ACTIVITY LIST –
**a)** Using the page text on Linux file monitoring, answer these short questions.
(i) Which module does the text call probably the easiest one to recommend?
(ii) What value is assigned to $dir in the code?
(iii) How were the two files in the IN_CREATE test separated on the command line, that is, what stood between the two redirected echo commands?
**b)** Decide whether each statement below agrees with the page text on Linux file monitoring. Reply yes or no to each, and quote the exact words that settle it.
(i) The example in the text relies on AnyEvent.
(ii) In the IN_MODIFY tests, a touch-ed file is reported.
(iii) The module reports new changes after the handler completes.

PAGE TEXT –
How to Get the Filename Along with Absolute Path to the File, Whenever a New File Is Created Using Inode in Linux

how to get the filename along with absolute path to the file, whenever a new file is created using inode in linux?

It seems that you want to monitor a directory for changes. This is a complex job, but for which there are good modules. The easiest one to recommend is probably Linux::Inotify2

This module implements an interface to the Linux 2.6.13 and later Inotify file/directory change notification system.

This seems to be along the lines of what you wanted.

Any such monitor needs additional event handling. This example uses AnyEvent.

use warnings;
use strict;
use feature 'say';

use AnyEvent;
use Linux::Inotify2;

my $dir = 'dir_to_watch';

my $inotify = Linux::Inotify2->new or die "Can't create inotify object: $!";

$inotify->watch( $dir, IN_MODIFY | IN_CREATE, sub {
my $e = shift;
my $name = $e->fullname;
say "$name modified" if $e->IN_MODIFY; # Both show the new file
say "$name created" if $e->IN_CREATE; # but see comments below
});

my $inotify_w = AnyEvent->io (
fh => $inotify->fileno, poll => 'r', cb => sub { $inotify->poll }
);

1 while $inotify->poll;

If you only care about new files then you only need one constant above.
For both types of events the $name has the name of the new file. From man inotify on my system

... the name field in the returned inotify_event structure identifies the name of the file within the directory.

The inotify_event structure is suitably represented by a Linux::Inotify2::Watcher object.

Using IN_CREATE seems to be an obvious solution for your purpose. I tested by creating two files, with two redirected echo commands separated by semi-colon on the same command line, and also by touch-ing a file. The written files are detected as separate events, and so is the touch-ed file.

Using IN_MODIFY may also work since it monitors (in $dir)

... any file system object in the watched object (always a directory), that is files, directories, symlinks, device nodes etc. ...

As for tests, both files written by echo as above are reported, as separate events. But a touch-ed file is not reported, since data didn't change (the file wasn't written to).

Which is better suited for your need depends on details. For example, a tool may open a log file as it starts, only to write to it much later. The two ways above will behave differently in that case. All this should be investigated carefully under your specific conditions.

We may think of a race condition, since while the code executes other file(s) could slip in. But the module is far better than that and it does report new changes after the handler completes. I tested by creating files while that code runs (and sleeps) and they are reported.

DATA PROVIDED –

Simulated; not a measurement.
{"formula": "MnAl2TeO8", "space_group": "Cmmm", "property": "shifts of the vibrations at Γ with pressure", "method": {"name": "harmonic modes at Γ, from force constants by displacements in r²SCAN+U, in cells with 2% less and more volume, with the shape and atoms relaxed, in the same magnetic order", "program": "The DFT code, with our own scripts for the modes and their slopes", "known_error": "We haven't tested a magnet's slopes against measurement, but in 14 insulators without moments, half of 62 measured slopes, all under 10 cm⁻¹ per GPa, were met within 0.4."}, "notes": ["A Grüneisen parameter is −d ln ν/d ln V, and a slope is that times the frequency over the bulk modulus, both at zero pressure and 0 K.", "In our tests, two codes' Grüneisen parameters differed by up to 0.15 for lines above 170 cm⁻¹, and mostly by up to 0.4 for those from 90 to 150, and none under 90 was compared. For a line near 90 cm⁻¹ that pressure softens fast, they were −5.9 and −4.4.", "Polar modes are taken at their transverse frequencies.", "The magnetic order lowers the symmetry, and so splits some lines. Their means are given.", "The values leave out spin–orbit coupling.", "The remaining notes are on the crystal's structure and ground state.", "In our tests on oxides, the gap in r²SCAN with a U missed measured ones by 0.5 eV on average, and was about as often too wide as too narrow.", "r²SCAN+U can choose the wrong magnetic order, or give one to a crystal that really has none."], "structure": {"cell": {"a": 6.172, "b": 6.412, "c": 5.829}, "sites": [["Mn", "2a", 0, 0, 0], ["Al", "4l", 0, 0.5, 0.2395], ["Te", "2d", 0, 0, 0.5], ["O", "4g", 0.3037, 0, 0], ["O", "4h", 0.3097, 0, 0.5], ["O", "8n", 0, 0.1951, 0.2498]], "relaxed_in": "r²SCAN+U (U = 1.7 eV on Mn)", "starting_structure": "a calculated one from the Alexandria database"}, "values": {"highest_mode_slope_cm-1_per_GPa": 5.2, "highest_mode_gruneisen_parameter": 1.34, "least_gruneisen_parameter_of_modes_from_50_cm-1": -2.5, "modes": [{"frequency_cm-1": 164, "symmetry": "B1g", "allowed_in": "Raman", "gruneisen_parameter": -2.5, "slope_cm-1_per_GPa": -1.9, "kinetic_energy_and_motion": "O 100%"}, {"frequency_cm-1": 212, "symmetry": "B2u", "allowed_in": "infrared", "gruneisen_parameter": 0.31, "slope_cm-1_per_GPa": 0.3, "kinetic_energy_and_motion": "Te 48%, Mn 42%"}, {"frequency_cm-1": 257, "symmetry": "B1u", "allowed_in": "infrared", "gruneisen_parameter": 0.67, "slope_cm-1_per_GPa": 0.8, "kinetic_energy_and_motion": "Al 42%, Te 29%, O 21%"}, {"frequency_cm-1": 259, "symmetry": "B3u", "allowed_in": "infrared", "gruneisen_parameter": 0.58, "slope_cm-1_per_GPa": 0.7, "kinetic_energy_and_motion": "Te 46%, Mn 38%"}, {"frequency_cm-1": 293, "symmetry": "B3g", "allowed_in": "Raman", "gruneisen_parameter": 5.07, "slope_cm-1_per_GPa": 7.0, "kinetic_energy_and_motion": "Al 99%; stretches Al–O"}, {"frequency_cm-1": 315, "symmetry": "B2g", "allowed_in": "Raman", "gruneisen_parameter": 0.16, "slope_cm-1_per_GPa": 0.2, "kinetic_energy_and_motion": "O 54%, Al 46%"}, {"frequency_cm-1": 334, "symmetry": "B2u", "allowed_in": "infrared", "gruneisen_parameter": 1.86, "slope_cm-1_per_GPa": 2.9, "kinetic_energy_and_motion": "O 74%, Al 26%"}, {"frequency_cm-1": 336, "symmetry": "B2g", "allowed_in": "Raman", "gruneisen_parameter": 0.85, "slope_cm-1_per_GPa": 1.4, "kinetic_energy_and_motion": "O 59%, Al 41%"}, {"frequency_cm-1": 349, "symmetry": "B3u", "allowed_in": "infrared", "gruneisen_parameter": 0.33, "slope_cm-1_per_GPa": 0.6, "kinetic_energy_and_motion": "O 71%, Al 21%"}, {"frequency_cm-1": 351, "symmetry": "B1g", "allowed_in": "Raman", "gruneisen_parameter": 0.67, "slope_cm-1_per_GPa": 1.1, "kinetic_energy_and_motion": "O 100%"}, {"frequency_cm-1": 354, "symmetry": "Au", "allowed_in": "neither Raman nor infrared", "gruneisen_parameter": 0.47, "slope_cm-1_per_GPa": 0.8, "kinetic_energy_and_motion": "O 100%"}, {"frequency_cm-1": 362, "symmetry": "B2u", "allowed_in": "infrared", "gruneisen_parameter": 2.61, "slope_cm-1_per_GPa": 4.5, "kinetic_energy_and_motion": "O 55%, Al 45%"}, {"frequency_cm-1": 372, "symmetry": "B2u", "allowed_in": "infrared", "gruneisen_parameter": 1.39, "slope_cm-1_per_GPa": 2.4, "kinetic_energy_and_motion": "O 53%, Mn 27%"}, {"frequency_cm-1": 427, "symmetry": "B1u", "allowed_in": "infrared", "gruneisen_parameter": 0.82, "slope_cm-1_per_GPa": 1.7, "kinetic_energy_and_motion": "Mn 61%, Te 23%, O 15%"}, {"frequency_cm-1": 456, "symmetry": "B1g", "allowed_in": "Raman", "gruneisen_parameter": 0.82, "slope_cm-1_per_GPa": 1.8, "kinetic_energy_and_motion": "O 100%"}, {"frequency_cm-1": 480, "symmetry": "B2g", "allowed_in": "Raman", "gruneisen_parameter": 0.99, "slope_cm-1_per_GPa": 2.2, "kinetic_energy_and_motion": "O 96%; stretches Al–O"}, {"frequency_cm-1": 492, "symmetry": "B3u", "allowed_in": "infrared", "gruneisen_parameter": 1.67, "slope_cm-1_per_GPa": 3.9, "kinetic_energy_and_motion": "Mn 40%, Al 33%, O 19%; stretches Mn–O"}, {"frequency_cm-1": 503, "symmetry": "B1u", "allowed_in": "infrared", "gruneisen_parameter": 1.38, "slope_cm-1_per_GPa": 3.3, "kinetic_energy_and_motion": "O 74%, Al 17%; stretches Mn–O and Al–O"}, {"frequency_cm-1": 509, "symmetry": "Ag", "allowed_in": "Raman", "gruneisen_parameter": 0.98, "slope_cm-1_per_GPa": 2.4, "kinetic_energy_and_motion": "Al 77%, O 23%; stretches Al–O"}, {"frequency_cm-1": 531, "symmetry": "B3g", "allowed_in": "Raman", "gruneisen_parameter": 2.0, "slope_cm-1_per_GPa": 5.0, "kinetic_energy_and_motion": "O 99%; stretches Mn–O"}, {"frequency_cm-1": 560, "symmetry": "B3u", "allowed_in": "infrared", "gruneisen_parameter": 1.65, "slope_cm-1_per_GPa": 4.4, "kinetic_energy_and_motion": "O 70%, Al 25%; stretches Al–O and Mn–O"}, {"frequency_cm-1": 581, "symmetry": "B2u", "allowed_in": "infrared", "gruneisen_parameter": 1.2, "slope_cm-1_per_GPa": 3.3, "kinetic_energy_and_motion": "O 90%; stretches Mn–O"}, {"frequency_cm-1": 600, "symmetry": "B2g", "allowed_in": "Raman", "gruneisen_parameter": 0.94, "slope_cm-1_per_GPa": 2.6, "kinetic_energy_and_motion": "O 91%; stretches Al–O"}, {"frequency_cm-1": 606, "symmetry": "B1u", "allowed_in": "infrared", "gruneisen_parameter": 1.33, "slope_cm-1_per_GPa": 3.8, "kinetic_energy_and_motion": "O 76%, Al 22%; stretches Al–O"}, {"frequency_cm-1": 638, "symmetry": "B3g", "allowed_in": "Raman", "gruneisen_parameter": 1.55, "slope_cm-1_per_GPa": 4.7, "kinetic_energy_and_motion": "O 100%"}, {"frequency_cm-1": 639, "symmetry": "Ag", "allowed_in": "Raman", "gruneisen_parameter": 1.31, "slope_cm-1_per_GPa": 4.0, "kinetic_energy_and_motion": "O 93%; stretches Mn–O"}, {"frequency_cm-1": 643, "symmetry": "B1u", "allowed_in": "infrared", "gruneisen_parameter": 0.76, "slope_cm-1_per_GPa": 2.3, "kinetic_energy_and_motion": "O 87%; stretches Al–O"}, {"frequency_cm-1": 658, "symmetry": "B3u", "allowed_in": "infrared", "gruneisen_parameter": 1.83, "slope_cm-1_per_GPa": 5.7, "kinetic_energy_and_motion": "O 90%; stretches Al–O"}, {"frequency_cm-1": 687, "symmetry": "B2u", "allowed_in": "infrared", "gruneisen_parameter": 1.47, "slope_cm-1_per_GPa": 4.8, "kinetic_energy_and_motion": "O 84%"}, {"frequency_cm-1": 721, "symmetry": "Ag", "allowed_in": "Raman", "gruneisen_parameter": 1.17, "slope_cm-1_per_GPa": 4.0, "kinetic_energy_and_motion": "O 89%"}, {"frequency_cm-1": 749, "symmetry": "B1u", "allowed_in": "infrared", "gruneisen_parameter": 1.43, "slope_cm-1_per_GPa": 5.0, "kinetic_energy_and_motion": "O 92%; stretches Al–O"}, {"frequency_cm-1": 774, "symmetry": "Ag", "allowed_in": "Raman", "gruneisen_parameter": 1.4, "slope_cm-1_per_GPa": 5.1, "kinetic_energy_and_motion": "O 96%; stretches Al–O and Mn–O"}, {"frequency_cm-1": 818, "symmetry": "Ag", "allowed_in": "Raman", "gruneisen_parameter": 1.34, "slope_cm-1_per_GPa": 5.2, "kinetic_energy_and_motion": "O 100%"}], "bulk_modulus_GPa": 212, "percent_change_of_axes_for_1_percent_of_volume": {"a": 0.29, "b": 0.52, "c": 0.19}}, "ground_state": {"method": "r²SCAN+U", "program": "dft", "energy_above_hull_meV_per_atom": 40, "magnetic_order": "antiferromagnetic"}, "notes_on_the_results": {"notes": ["A separate calculation of its harmonic spectrum, by frozen waves, found no imaginary mode at its own wavevectors."]}, "run_times": {"this_property": ["r²SCAN+U relaxation in a fixed cell, 7 runs (24 atoms, 175 k-points, spin-polarised): from 16 s (2 steps) to 35 s (4 steps) on 16 vCPUs (AMD EPYC), summing to 3.0 min.", "r²SCAN+U finite-difference Γ-point phonons with their ground state, 3 runs (24 atoms, 72 k-points, spin-polarised): 4.8 to 7.4 min each on 16 vCPUs (Intel Xeon), summing to 18 min.", "Together these used 5.5 vCPU-hours."]}}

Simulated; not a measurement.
{"step": "HCN* → CH* + N*", "face": "TiSi(210)", "about": "Part of a network of reactions for the thermal atomic layer deposition of TiSi on itself. The slab was cut from the crystal at rev-vdW-DF2's lattice (a = 6.520, b = 3.632, c = 4.994 Å), and is 8.2 Å thick, with its lowest 56% of atoms held and Si outermost. In rev-vdW-DF2 it had the lowest surface energy of 38 endings of 9 low-index faces that aren't polar, each in its smallest cell, at chemical potentials midway between those of the film's equilibria with its two neighbouring solids. In rev-vdW-DF2's tests of this slab with Cl, CO and an adatom, a finer k-mesh than the energies' moved an energy of adsorption by up to 0.005 eV (0.3%), a wider cell (where the site was the same) by 0.006 eV (0.4%), and more held layers by 0.03 eV (1.6%), where the percentages are of those energies' mean size.", "method": "Plane-wave PAW DFT in our DFT code. rev-vdW-DF2 made the structures and vibrations, from starts that learned potentials proposed, and r²SCAN+rVV10, optB88-vdW and RPBE are single points on those structures. optB88-vdW is close kin to rev-vdW-DF2, so their agreement shows little, and RPBE has no dispersion, so it binds large fragments too weakly. A star marks what is adsorbed. Each fragment is alone in its cell on a clean face, where a film that grows is crowded and rough. Energies are electronic, with no zero-point energy unless they say so. The slab is Ti32Si32, with its lowest 36 atoms held, in a cell of 0.97 nm² by 25 Å, with a dipole correction. Its k-mesh is 2×2 shifted for structures and 3×3 shifted for energies, which are extrapolated from a Gaussian smearing of 0.2 eV. Each energy had a search for lower electronic states. rev-vdW-DF2's also tested for a magnet, and the other methods have spin only where it found one. Reactants and products are each at their lowest found, and apart, from runs that aren't among those timed here. Free molecules and solids were relaxed in rev-vdW-DF2 too, in cells and meshes of their own, and each method has one cutoff for them and the slab. Atoms count as bonded within 1.22 times the sum of their covalent radii plus 0.1 Å, and hollows of different stacking aren't told apart.", "search": "The learned potential PET-MAD began 18 scans and 40 guesses with the bonds half made, and refined the lowest, which it also tried at 24 other places. Another learned potential climbed from 32 copies of the lowest tops. DFT tried 3 of the lowest paths, and a lower one may exist. Moves between sites and conformers are taken to be faster than the step. One calculator jumped between all these structures, which is the likely cause of any warning on its trajectory's energy.", "known_errors": ["Against 15 barriers of small molecules on Ru, Rh, Ir and NiAl, derived from measurements (three are those of functionals that match molecular beams, one of them RPBE), the mean absolute error was 0.41 eV (46% of the mean size) in rev-vdW-DF2, 0.50 (55%) in r²SCAN+rVV10, 0.35 (39%) in optB88-vdW and 0.16 (18%) in RPBE. On average rev-vdW-DF2 put the 7 from the gas 0.56 eV (77%) too low, the 5 splittings on the surface 0.29 eV (31%) too low and the 3 recombinations 0.28 eV (22%) too high. In rev-vdW-DF2, 29 differences between them of over 0.2 eV (0.87 on average) were 58% off, and 86% had the right sign. So rev-vdW-DF2 missed our pass mark (0.2 eV and 25%, with differences under 50% off and 85% right in sign). RPBE met it. Trends between faces are barely tested. No measured case had a halogen, a precursor or a large ligand, or was on Mo or a silicide.", "A random 162 steps were searched again on PET-MAD alone, about three times as hard and from another seed. In rev-vdW-DF2 its top was over 0.1 eV lower (about 14% of a typical barrier) in 24, and that much higher in 11. Only 10 of the lower ones were converged saddles that lead to the products, and those were at most 0.5 eV lower.", "As a test of the program alone, VASP made r²SCAN+rVV10 single points on the same structures for 83 steps of smaller fragments without spin. Its barriers differed from our DFT code's by a mean 0.003 eV (0.5% of their mean size), and by at most 0.01."], "outcome": "The top is a saddle that was converged on DFT's forces, with a negative curvature along its mode. DFT relaxations from its two sides gave the structures before and after it.", "top_above_the_reactants_eV": {"rev-vdW-DF2": 0.91, "r²SCAN+rVV10": 0.95, "optB88-vdW": 0.87, "RPBE": 0.9, "range": "0.08 eV, 9% of their mean size (0.08 eV without RPBE)"}, "top_above_the_free_molecule_eV": {"rev-vdW-DF2": -0.92, "r²SCAN+rVV10": -0.97, "optB88-vdW": -0.85, "RPBE": -0.05, "range": "0.92 eV, 132% of their mean size (0.12 eV without RPBE)", "signs": "agree"}, "reaction_energy_eV": {"rev-vdW-DF2": -0.57, "r²SCAN+rVV10": -0.67, "optB88-vdW": -0.67, "RPBE": -0.58, "range": "0.10 eV, 16% of their mean size (0.10 eV without RPBE)", "signs": "agree"}, "rates": {"about": "By transition-state theory, at kT/h over the highest in free energy of the top and the two sides, with no tunnelling, diffusion or count of equivalent paths. Where two fragments meet, a constant is per site, and is to be multiplied by both coverages. The adsorbate's atoms vibrate harmonically on a rigid slab, with imaginary modes and those under 50 cm⁻¹ raised to that, which understates the entropy of what is loosely bound.", "°C": [200, 300, 400], "forward": {"rev-vdW-DF2_zero_point_change_to_the_top_eV": -0.07, "rev-vdW-DF2_prefactor_over_the_top_at_300_°C_per_s": "9.3e+12", "log10_rate_constant_per_s": {"rev-vdW-DF2": [4.1, 5.7, 6.8], "r²SCAN+rVV10": [3.6, 5.3, 6.5], "optB88-vdW": [4.4, 5.9, 7.0], "RPBE": [4.1, 5.7, 6.9], "range": [0.8, 0.6, 0.5], "range_without_RPBE": [0.8, 0.6, 0.5]}}, "backward": {"rev-vdW-DF2_zero_point_change_to_the_top_eV": -0.01, "rev-vdW-DF2_prefactor_over_the_top_at_300_°C_per_s": "7.9e+12", "log10_rate_constant_per_s": {"rev-vdW-DF2": [-2.7, 0.0, 2.0], "r²SCAN+rVV10": [-4.3, -1.3, 0.8], "optB88-vdW": [-3.4, -0.5, 1.5], "RPBE": [-2.8, 0.0, 1.9], "range": [1.6, 1.3, 1.2], "range_without_RPBE": [1.6, 1.3, 1.2]}}, "from_the_gas": {"about": "Of an ideal gas that is trapped at every collision, and then either leaves or takes this step, on 15 sites a nm².", "collisions_per_site_and_s_at_10_Pa": [16000.0, 14000.0, 13000.0], "log10_chance_per_collision": {"rev-vdW-DF2": [0.0, 0.0, 0.0], "r²SCAN+rVV10": [0.0, 0.0, 0.0], "optB88-vdW": [0.0, 0.0, 0.0], "RPBE": [-3.4, -3.5, -3.5], "range": [3.4, 3.5, 3.5], "range_without_RPBE": [0.0, 0.0, 0.0]}}}, "in_rev-vdW-DF2": {"apart": {"HCN*": "C to 1 Si and 2 Ti; N to 1 Si and 2 Ti", "CH*": "C to 1 Si and 2 Ti", "N*": "N to 1 Si and 2 Ti"}, "along_the_path": {"before": {"eV_against_the_top_on_the_structures_mesh": -0.77, "parting_C1–N3_Å": 1.4, "bonded": "C to 1 Si and 2 Ti; N to 1 Si and 2 Ti"}, "top": {"eV_against_the_top_on_the_structures_mesh": 0.0, "parting_C1–N3_Å": 1.95, "bonded": "C to 1 Si and 2 Ti; N to 1 Si and 2 Ti"}, "after": {"eV_against_the_top_on_the_structures_mesh": -0.86, "parting_C1–N3_Å": 2.7, "bonded": "C to 2 Si and 2 Ti; N to 1 Si and 2 Ti"}}, "at_the_top": {"bonds_to_the_slab_Å": {"C1–Ti(s)": [2.06, 2.14], "C1–Si(s)": [2.08], "N3–Si(s)": [1.77], "N3–Ti(s)": [1.92, 2.21]}, "own_bonds_Å": {"C1–H2": 1.1}, "bader_charge_e": -2.33, "bader_charges_e": {"C1": -0.88, "H2": 0.09, "N3": -1.54}, "work_function_eV": {"clean": 4.59, "with_it": 4.61}, "d_band_centre_of_the_bonded_atoms_when_clean_eV": 1.03, "largest_move_of_a_slab_atom_Å": 0.34, "wavenumbers_cm-1": "507i 275 352 438 512 570 617 907 3036", "structure_Å": "C1 0.00 0.00 0.75; H2 0.00 -0.32 1.80; N3 1.72 0.92 0.78; Ti(s) 1.27 -0.62 -0.74; Ti(s) -1.63 0.68 -0.45; Si(s) 0.43 1.92 0.08; Ti(s) 3.13 1.66 -0.29"}}, "notes": ["No barrier was sought between the gas and its adsorbed state."], "run_times": ["a search for a fragment's poses with the learned potential PET-MAD (67 atoms): 204 s on 16 vCPUs (Intel Xeon).", "a search for a step's saddles with the learned potential PET-MAD (67 atoms): 437 s on 16 vCPUs (Intel Xeon).", "rev-vdW-DF2 search for a saddle and its ends in our DFT code, with the learned potential PET-MAD choosing the steps, 2 runs (67 atoms): 597 to 680 s each on 16 vCPUs (Intel Xeon).", "rev-vdW-DF2 relaxation of a slab in our DFT code (64 atoms): 52 s on 16 vCPUs (Intel Xeon).", "rev-vdW-DF2 single point on a slab in our DFT code, with a search for lower electronic states, 3 runs (64 to 67 atoms): 60 to 388 s each on 16 vCPUs (AMD EPYC, Intel Xeon).", "r²SCAN+rVV10 single point on a slab in our DFT code, with a search for lower electronic states, 2 runs (64 to 67 atoms): 216 to 346 s each on 16 vCPUs (Intel Xeon).", "optB88-vdW single point on a slab in our DFT code, with a search for lower electronic states, 2 runs (64 to 67 atoms): 72 to 96 s each on 16 vCPUs (Intel Xeon).", "RPBE single point on a slab in our DFT code, with a search for lower electronic states, 2 runs (64 to 67 atoms): 28 to 32 s each on 16 vCPUs (AMD EPYC, Intel Xeon).", "searches for saddles and their ends with a learned potential, and not DFT (67 atoms): 12 s on one shared H100.", "rev-vdW-DF2 force constants of an adsorbate by finite differences in our DFT code (67 atoms): 579 s on 16 vCPUs (Intel Xeon)."]}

EXPECTED RESPONSES –
**a)**
(i) Linux::Inotify2
(ii) 'dir_to_watch'
(iii) A semi-colon

**b)**
(i) Yes: "This example uses AnyEvent."
(ii) No: "But a touch-ed file is not reported"
(iii) Yes: "it does report new changes after the handler completes"